### Instructions for the task
Output range, inclusive: from the line containing "Ge 7.529 2.314 11.442" to the line containing "C -0.869 6.127 11.505". Restate those lines from the data below word for word and only those.

### Data
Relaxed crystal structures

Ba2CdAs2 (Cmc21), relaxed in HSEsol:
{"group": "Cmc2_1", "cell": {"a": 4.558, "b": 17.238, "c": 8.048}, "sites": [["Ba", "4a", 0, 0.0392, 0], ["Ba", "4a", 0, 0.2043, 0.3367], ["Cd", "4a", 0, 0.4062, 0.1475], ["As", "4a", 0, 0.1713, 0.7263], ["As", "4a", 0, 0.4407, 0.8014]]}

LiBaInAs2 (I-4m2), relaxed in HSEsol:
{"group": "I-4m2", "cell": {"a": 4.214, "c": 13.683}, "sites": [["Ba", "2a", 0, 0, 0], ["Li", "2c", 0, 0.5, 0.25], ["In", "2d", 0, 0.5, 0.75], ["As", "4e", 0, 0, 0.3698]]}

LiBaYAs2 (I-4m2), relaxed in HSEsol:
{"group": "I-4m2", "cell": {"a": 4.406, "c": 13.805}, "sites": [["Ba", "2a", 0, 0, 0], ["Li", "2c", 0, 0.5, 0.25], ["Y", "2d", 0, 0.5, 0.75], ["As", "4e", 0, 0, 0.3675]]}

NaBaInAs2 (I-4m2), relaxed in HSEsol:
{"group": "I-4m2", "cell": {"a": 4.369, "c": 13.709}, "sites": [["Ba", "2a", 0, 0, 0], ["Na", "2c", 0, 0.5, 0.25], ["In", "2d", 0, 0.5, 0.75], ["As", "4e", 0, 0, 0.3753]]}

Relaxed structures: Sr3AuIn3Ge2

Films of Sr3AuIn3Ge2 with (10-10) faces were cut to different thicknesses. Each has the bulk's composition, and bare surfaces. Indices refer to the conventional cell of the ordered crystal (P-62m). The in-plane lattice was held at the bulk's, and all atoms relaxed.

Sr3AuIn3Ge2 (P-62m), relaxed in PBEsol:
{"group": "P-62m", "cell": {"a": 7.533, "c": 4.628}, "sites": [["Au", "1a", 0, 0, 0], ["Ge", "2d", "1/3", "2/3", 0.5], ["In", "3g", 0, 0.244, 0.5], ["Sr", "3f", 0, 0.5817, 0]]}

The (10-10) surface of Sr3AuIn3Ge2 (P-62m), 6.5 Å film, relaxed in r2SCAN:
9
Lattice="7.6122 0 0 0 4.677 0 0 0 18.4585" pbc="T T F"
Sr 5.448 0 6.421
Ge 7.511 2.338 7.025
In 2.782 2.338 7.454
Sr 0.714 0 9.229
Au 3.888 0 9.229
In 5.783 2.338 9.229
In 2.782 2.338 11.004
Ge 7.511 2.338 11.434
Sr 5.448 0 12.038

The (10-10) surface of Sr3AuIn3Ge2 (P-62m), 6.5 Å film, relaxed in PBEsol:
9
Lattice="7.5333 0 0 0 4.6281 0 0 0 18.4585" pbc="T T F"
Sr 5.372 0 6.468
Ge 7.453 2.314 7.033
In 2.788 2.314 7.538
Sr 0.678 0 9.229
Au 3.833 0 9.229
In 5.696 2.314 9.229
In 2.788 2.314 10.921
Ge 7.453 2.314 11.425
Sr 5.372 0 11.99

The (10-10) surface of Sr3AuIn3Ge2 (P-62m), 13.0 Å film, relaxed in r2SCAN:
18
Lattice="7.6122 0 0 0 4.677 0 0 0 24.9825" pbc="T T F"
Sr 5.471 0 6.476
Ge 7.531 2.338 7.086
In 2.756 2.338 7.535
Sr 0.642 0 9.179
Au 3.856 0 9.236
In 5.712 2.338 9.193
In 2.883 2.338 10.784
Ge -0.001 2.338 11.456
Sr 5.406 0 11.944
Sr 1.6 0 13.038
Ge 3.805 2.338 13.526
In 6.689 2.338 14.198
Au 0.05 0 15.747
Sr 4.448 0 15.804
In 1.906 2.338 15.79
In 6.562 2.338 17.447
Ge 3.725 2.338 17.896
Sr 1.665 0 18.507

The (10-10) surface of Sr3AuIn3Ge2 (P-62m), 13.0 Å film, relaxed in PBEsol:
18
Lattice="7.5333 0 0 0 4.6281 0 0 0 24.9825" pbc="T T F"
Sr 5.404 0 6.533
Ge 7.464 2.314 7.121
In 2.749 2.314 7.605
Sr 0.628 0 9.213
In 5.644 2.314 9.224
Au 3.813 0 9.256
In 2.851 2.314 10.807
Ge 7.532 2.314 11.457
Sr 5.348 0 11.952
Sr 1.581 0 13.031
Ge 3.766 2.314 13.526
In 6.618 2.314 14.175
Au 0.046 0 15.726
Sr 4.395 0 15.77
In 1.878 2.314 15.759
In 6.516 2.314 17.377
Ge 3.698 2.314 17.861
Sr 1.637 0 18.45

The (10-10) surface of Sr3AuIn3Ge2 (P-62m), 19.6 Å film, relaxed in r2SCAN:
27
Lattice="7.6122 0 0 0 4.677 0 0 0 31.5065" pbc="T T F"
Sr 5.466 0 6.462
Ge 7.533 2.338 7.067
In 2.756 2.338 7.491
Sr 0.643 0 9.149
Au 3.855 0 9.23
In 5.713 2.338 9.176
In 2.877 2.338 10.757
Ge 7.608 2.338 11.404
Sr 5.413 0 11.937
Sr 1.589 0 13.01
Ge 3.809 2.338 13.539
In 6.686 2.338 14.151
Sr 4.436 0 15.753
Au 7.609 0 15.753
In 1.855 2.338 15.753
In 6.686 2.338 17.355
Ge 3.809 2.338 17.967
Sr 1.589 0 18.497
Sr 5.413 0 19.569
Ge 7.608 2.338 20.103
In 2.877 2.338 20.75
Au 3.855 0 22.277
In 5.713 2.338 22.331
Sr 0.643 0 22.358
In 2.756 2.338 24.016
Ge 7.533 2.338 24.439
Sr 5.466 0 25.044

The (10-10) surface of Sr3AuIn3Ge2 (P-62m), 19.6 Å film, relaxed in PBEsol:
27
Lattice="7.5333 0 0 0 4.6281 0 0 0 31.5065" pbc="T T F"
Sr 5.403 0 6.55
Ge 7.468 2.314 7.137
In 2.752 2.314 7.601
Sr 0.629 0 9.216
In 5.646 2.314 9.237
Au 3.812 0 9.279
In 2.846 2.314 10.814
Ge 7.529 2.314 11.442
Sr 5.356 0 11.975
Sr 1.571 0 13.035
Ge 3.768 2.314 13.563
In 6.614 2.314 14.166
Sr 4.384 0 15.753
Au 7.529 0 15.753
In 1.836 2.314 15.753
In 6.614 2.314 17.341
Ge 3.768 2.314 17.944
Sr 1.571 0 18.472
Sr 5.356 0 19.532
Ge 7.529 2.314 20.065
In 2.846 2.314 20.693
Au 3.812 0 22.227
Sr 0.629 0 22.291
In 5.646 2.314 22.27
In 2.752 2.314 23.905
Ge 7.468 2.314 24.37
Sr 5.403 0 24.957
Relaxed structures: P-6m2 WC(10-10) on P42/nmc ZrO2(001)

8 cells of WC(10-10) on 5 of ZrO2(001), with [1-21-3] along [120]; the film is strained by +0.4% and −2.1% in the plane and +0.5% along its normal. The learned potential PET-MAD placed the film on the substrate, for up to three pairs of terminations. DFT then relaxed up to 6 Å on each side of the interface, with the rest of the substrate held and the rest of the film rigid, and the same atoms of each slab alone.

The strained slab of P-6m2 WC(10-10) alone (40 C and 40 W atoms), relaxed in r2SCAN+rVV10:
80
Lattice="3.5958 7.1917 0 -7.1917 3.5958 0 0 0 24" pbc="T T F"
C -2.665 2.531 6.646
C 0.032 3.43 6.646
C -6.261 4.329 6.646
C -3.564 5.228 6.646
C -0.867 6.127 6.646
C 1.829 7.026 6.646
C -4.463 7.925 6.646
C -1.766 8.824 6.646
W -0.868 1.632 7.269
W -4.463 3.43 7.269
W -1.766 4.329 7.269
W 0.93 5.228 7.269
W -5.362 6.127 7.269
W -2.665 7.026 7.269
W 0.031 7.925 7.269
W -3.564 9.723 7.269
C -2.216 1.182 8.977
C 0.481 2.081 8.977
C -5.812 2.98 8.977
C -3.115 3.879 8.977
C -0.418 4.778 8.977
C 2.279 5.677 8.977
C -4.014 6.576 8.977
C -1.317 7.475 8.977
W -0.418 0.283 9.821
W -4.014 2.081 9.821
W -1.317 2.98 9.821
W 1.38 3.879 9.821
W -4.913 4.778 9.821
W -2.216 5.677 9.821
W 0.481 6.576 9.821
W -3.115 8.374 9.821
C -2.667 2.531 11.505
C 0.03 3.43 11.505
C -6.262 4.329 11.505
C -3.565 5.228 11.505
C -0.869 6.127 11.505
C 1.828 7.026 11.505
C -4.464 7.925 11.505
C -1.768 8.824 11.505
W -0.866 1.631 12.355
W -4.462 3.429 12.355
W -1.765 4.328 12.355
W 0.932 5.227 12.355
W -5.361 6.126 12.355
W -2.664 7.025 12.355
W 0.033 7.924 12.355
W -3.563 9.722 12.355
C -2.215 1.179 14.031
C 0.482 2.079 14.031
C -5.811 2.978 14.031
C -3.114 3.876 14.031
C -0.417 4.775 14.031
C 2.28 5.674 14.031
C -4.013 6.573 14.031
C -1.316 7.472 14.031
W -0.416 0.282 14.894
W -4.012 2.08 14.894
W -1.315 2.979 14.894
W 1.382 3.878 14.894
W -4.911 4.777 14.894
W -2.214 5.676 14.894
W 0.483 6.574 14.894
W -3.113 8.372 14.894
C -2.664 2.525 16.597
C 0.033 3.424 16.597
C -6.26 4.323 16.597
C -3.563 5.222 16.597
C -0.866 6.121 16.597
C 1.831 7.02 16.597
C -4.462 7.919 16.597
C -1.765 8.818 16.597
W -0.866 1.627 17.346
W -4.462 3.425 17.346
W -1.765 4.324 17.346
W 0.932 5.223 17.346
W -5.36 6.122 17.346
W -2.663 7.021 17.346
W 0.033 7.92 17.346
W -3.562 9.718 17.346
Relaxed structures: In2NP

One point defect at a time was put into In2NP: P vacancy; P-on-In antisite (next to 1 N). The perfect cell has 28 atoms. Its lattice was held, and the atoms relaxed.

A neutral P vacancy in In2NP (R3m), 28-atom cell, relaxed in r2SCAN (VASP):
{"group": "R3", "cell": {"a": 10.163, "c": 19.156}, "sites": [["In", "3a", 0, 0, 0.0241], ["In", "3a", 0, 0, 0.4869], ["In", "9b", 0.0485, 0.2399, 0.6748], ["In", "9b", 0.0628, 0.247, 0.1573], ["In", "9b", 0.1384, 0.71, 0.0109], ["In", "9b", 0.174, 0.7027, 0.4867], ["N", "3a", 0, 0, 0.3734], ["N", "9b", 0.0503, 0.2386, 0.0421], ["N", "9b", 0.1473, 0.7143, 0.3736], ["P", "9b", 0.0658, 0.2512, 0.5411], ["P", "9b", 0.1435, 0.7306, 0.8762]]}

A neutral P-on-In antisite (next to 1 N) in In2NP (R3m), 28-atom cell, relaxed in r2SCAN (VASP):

### Answer below
Ge 7.529 2.314 11.442
Sr 5.356 0 11.975
Sr 1.571 0 13.035
Ge 3.768 2.314 13.563
In 6.614 2.314 14.166
Sr 4.384 0 15.753
Au 7.529 0 15.753
In 1.836 2.314 15.753
In 6.614 2.314 17.341
Ge 3.768 2.314 17.944
Sr 1.571 0 18.472
Sr 5.356 0 19.532
Ge 7.529 2.314 20.065
In 2.846 2.314 20.693
Au 3.812 0 22.227
Sr 0.629 0 22.291
In 5.646 2.314 22.27
In 2.752 2.314 23.905
Ge 7.468 2.314 24.37
Sr 5.403 0 24.957
Relaxed structures: P-6m2 WC(10-10) on P42/nmc ZrO2(001)

8 cells of WC(10-10) on 5 of ZrO2(001), with [1-21-3] along [120]; the film is strained by +0.4% and −2.1% in the plane and +0.5% along its normal. The learned potential PET-MAD placed the film on the substrate, for up to three pairs of terminations. DFT then relaxed up to 6 Å on each side of the interface, with the rest of the substrate held and the rest of the film rigid, and the same atoms of each slab alone.

The strained slab of P-6m2 WC(10-10) alone (40 C and 40 W atoms), relaxed in r2SCAN+rVV10:
80
Lattice="3.5958 7.1917 0 -7.1917 3.5958 0 0 0 24" pbc="T T F"
C -2.665 2.531 6.646
C 0.032 3.43 6.646
C -6.261 4.329 6.646
C -3.564 5.228 6.646
C -0.867 6.127 6.646
C 1.829 7.026 6.646
C -4.463 7.925 6.646
C -1.766 8.824 6.646
W -0.868 1.632 7.269
W -4.463 3.43 7.269
W -1.766 4.329 7.269
W 0.93 5.228 7.269
W -5.362 6.127 7.269
W -2.665 7.026 7.269
W 0.031 7.925 7.269
W -3.564 9.723 7.269
C -2.216 1.182 8.977
C 0.481 2.081 8.977
C -5.812 2.98 8.977
C -3.115 3.879 8.977
C -0.418 4.778 8.977
C 2.279 5.677 8.977
C -4.014 6.576 8.977
C -1.317 7.475 8.977
W -0.418 0.283 9.821
W -4.014 2.081 9.821
W -1.317 2.98 9.821
W 1.38 3.879 9.821
W -4.913 4.778 9.821
W -2.216 5.677 9.821
W 0.481 6.576 9.821
W -3.115 8.374 9.821
C -2.667 2.531 11.505
C 0.03 3.43 11.505
C -6.262 4.329 11.505
C -3.565 5.228 11.505
C -0.869 6.127 11.505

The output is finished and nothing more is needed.